Thankfully, family members chipped in to help whenever they could, which meant that they didn’t have to hire any external contractors, he added.
“So where we’re located, there are not very many building codes or permitting required — that’s kind of the reason that we chose the area as well,” Ray said.
“It’s straw bale and cob hybrid structure where you’re building up layers of bale with four to six inches of cob on the inside,” he added.
“We adopted a technique that uses lime plaster instead of clay plaster, and that’s finished with an olive oil soap that waterproofs it,” Ray said. “It’s a Moroccan technique called Tadelakt.”

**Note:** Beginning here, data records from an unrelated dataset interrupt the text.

F 0.989 0.367 0.020
F 0.394 0.479 0.154
F 0.632 0.846 0.161
F 0.840 0.778 0.943
F 0.522 0.394 0.901
F 0.941 0.174 0.974
K has 7 F at 2.64–2.94 Å; Rb has 8 or 9 F at 2.69–3.23 Å (uncounted ones from 3.29); Ag has 1 F at 2.43–2.52 Å; Sn has 3 or 4 F at 1.98–2.32 Å; Ag–Sn contacts of 2.68–2.69 Å.
By those neighbours, the K polyhedra share edges with one another and form chains; the Rb polyhedra share corners and edges with one another and form chains; no two Ag share an anion; the Sn polyhedra share corners with one another and form isolated groups and chains. All the bonds between cations and anions together form a three-dimensional network.
Volume 18.11 Å³/atom. Energy +14.3 meV/atom above DFT's lowest, where the learned potential had +14.8 above its own lowest of these.
On the final k-mesh, 6×2×2, the largest force is 0.027 eV/Å.
The gap is 3.06 eV, and the smallest direct one 3.25 eV.
The valence top lies at k = (0.167, 0.500, 0.500) in the calculated cell's axes, and is, by the weights at the k-mesh's own edge, 33% F p, 25% Sn s, 24% Ag d and 13% Sn p. Its inverse masses along x, y and z are 0.27, 0.40 and 0.48 per electron mass.
The conduction bottom lies at k = (0.500, 0.000, 0.000) in the calculated cell's axes, and is, by the weights at the k-mesh's own edge, 34% Sn p, 28% F p, 13% Sn s, 7% Sn d and 5% Ag d. Its inverse masses along x, y and z are 0.15, 0.49 and 0.68 per electron mass.
The relaxation and the bands in r²SCAN+rVV10 took 16271 s on 16 CPU cores (AMD EPYC).
In our DFT code, on that code's own k-mesh, r²SCAN without rVV10 gives a gap of 3.09 eV and the hybrid with 33.3% exact exchange 5.15 eV. That share is 1/ε∞, with ε∞ = 3.00 from r²SCAN's linear response for F1-1, since this one's own ε∞ wasn't calculated. Adding the shift gives 5.12 eV.

S751, an ordered state, has 30 atoms in the cell that was calculated.
Relaxed:
P1; a 6.024, b 8.621, c 11.133, α 77.5, β 74.9, γ 88.5
K 0.692 0.296 0.111
K 0.308 0.597 0.906
Rb 0.294 0.097 0.902
Rb 0.718 0.790 0.124
Ag 0.894 0.509 0.504
Ag 0.890 0.016 0.508
Sn 0.138 0.993 0.275
Sn 0.869 0.377 0.751
Sn 0.540 0.225 0.506
Sn 0.538 0.715 0.512
Sn 0.865 0.877 0.752
Sn 0.142 0.489 0.272
F 0.428 0.544 0.131
F 0.576 0.846 0.894
F 0.413 0.334 0.650
F 0.513 0.904 0.373
F 0.857 0.123 0.807
F 0.414 0.816 0.661
F 0.965 0.056 0.140
F 0.039 0.366 0.884
F 0.208 0.261 0.236
F 0.833 0.627 0.788
F 0.218 0.158 0.526
F 0.152 0.769 0.223
F 0.509 0.407 0.364
F 0.215 0.659 0.522
F 0.428 0.036 0.136
F 0.575 0.353 0.891
F 0.042 0.838 0.883
F 0.976 0.516 0.133
K has 8 F at 2.60–3.09 Å; Rb has 8 F at 2.72–3.08 Å; Ag has 1 F at 2.43 Å; Sn has 3 or 4 F at 1.98–2.35 Å; Ag–Sn contacts of 2.67–2.69 Å.
By those neighbours, the K polyhedra share edges with one another and form chains; the Rb polyhedra share edges with one another and form chains; no two Ag share an anion; the Sn polyhedra share corners with one another and form isolated groups and chains. All the bonds between cations and anions together form a three-dimensional network.
Volume 18.16 Å³/atom. Energy +13.8 meV/atom above DFT's lowest, where the learned potential had +14.9 above its own lowest of these.
On the final k-mesh, 4×3×2, the largest force is 0.017 eV/Å.
The gap is 2.77 eV, and the smallest direct one 2.99 eV.
The valence top lies at Z, and is, by the weights at the k-mesh's own edge, 34% F p, 26% Sn s, 23% Ag d and 13% Sn p. Its inverse masses along x, y and z are 0.87, 0.04 and 0.37 per electron mass.
The conduction bottom lies at Y, and is, by the weights at the k-mesh's own edge, 35% Sn p, 27% F p, 13% Sn s, 7% Sn d and 5% Ag d. Its inverse masses along x, y and z are 1.53, 0.58 and 0.00 per electron mass.
The relaxation and the bands in r²SCAN+rVV10 took 9346 s on 16 CPU cores (AMD EPYC).
In our DFT code, on that code's own k-mesh, r²SCAN without rVV10 gives a gap of 2.96 eV and the hybrid with 33.3% exact exchange 5.01 eV. That share is 1/ε∞, with ε∞ = 3.00 from r²SCAN's linear response for F1-1, since this one's own ε∞ wasn't calculated. Adding the shift gives 4.82 eV.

Moreover, almost everything in the house — including the walls — is curved, he said. “There’s no straight wall, there are no 90-degree corners in the house, really. It makes for a much more aesthetically-pleasing structure,” he added.
“The walls are two and a half feet thick, so all the window sills are that deep,” he said. “It creates a really beautiful space.”
The couple moved into their new cob house in the fall of 2019 — shortly after Katherine gave birth to their daughter.
There are two bedrooms and one bathroom in the house. Ray says they draw electricity from the grid and rely on a well on the property for water.
Instead of a flushing toilet, the couple uses a composting toilet in their bathroom. “It’s a sawdust toilet,” Ray said. “So after you use the toilet, you put sawdust on it, and then it gets emptied into a larger composting area we have on the property.”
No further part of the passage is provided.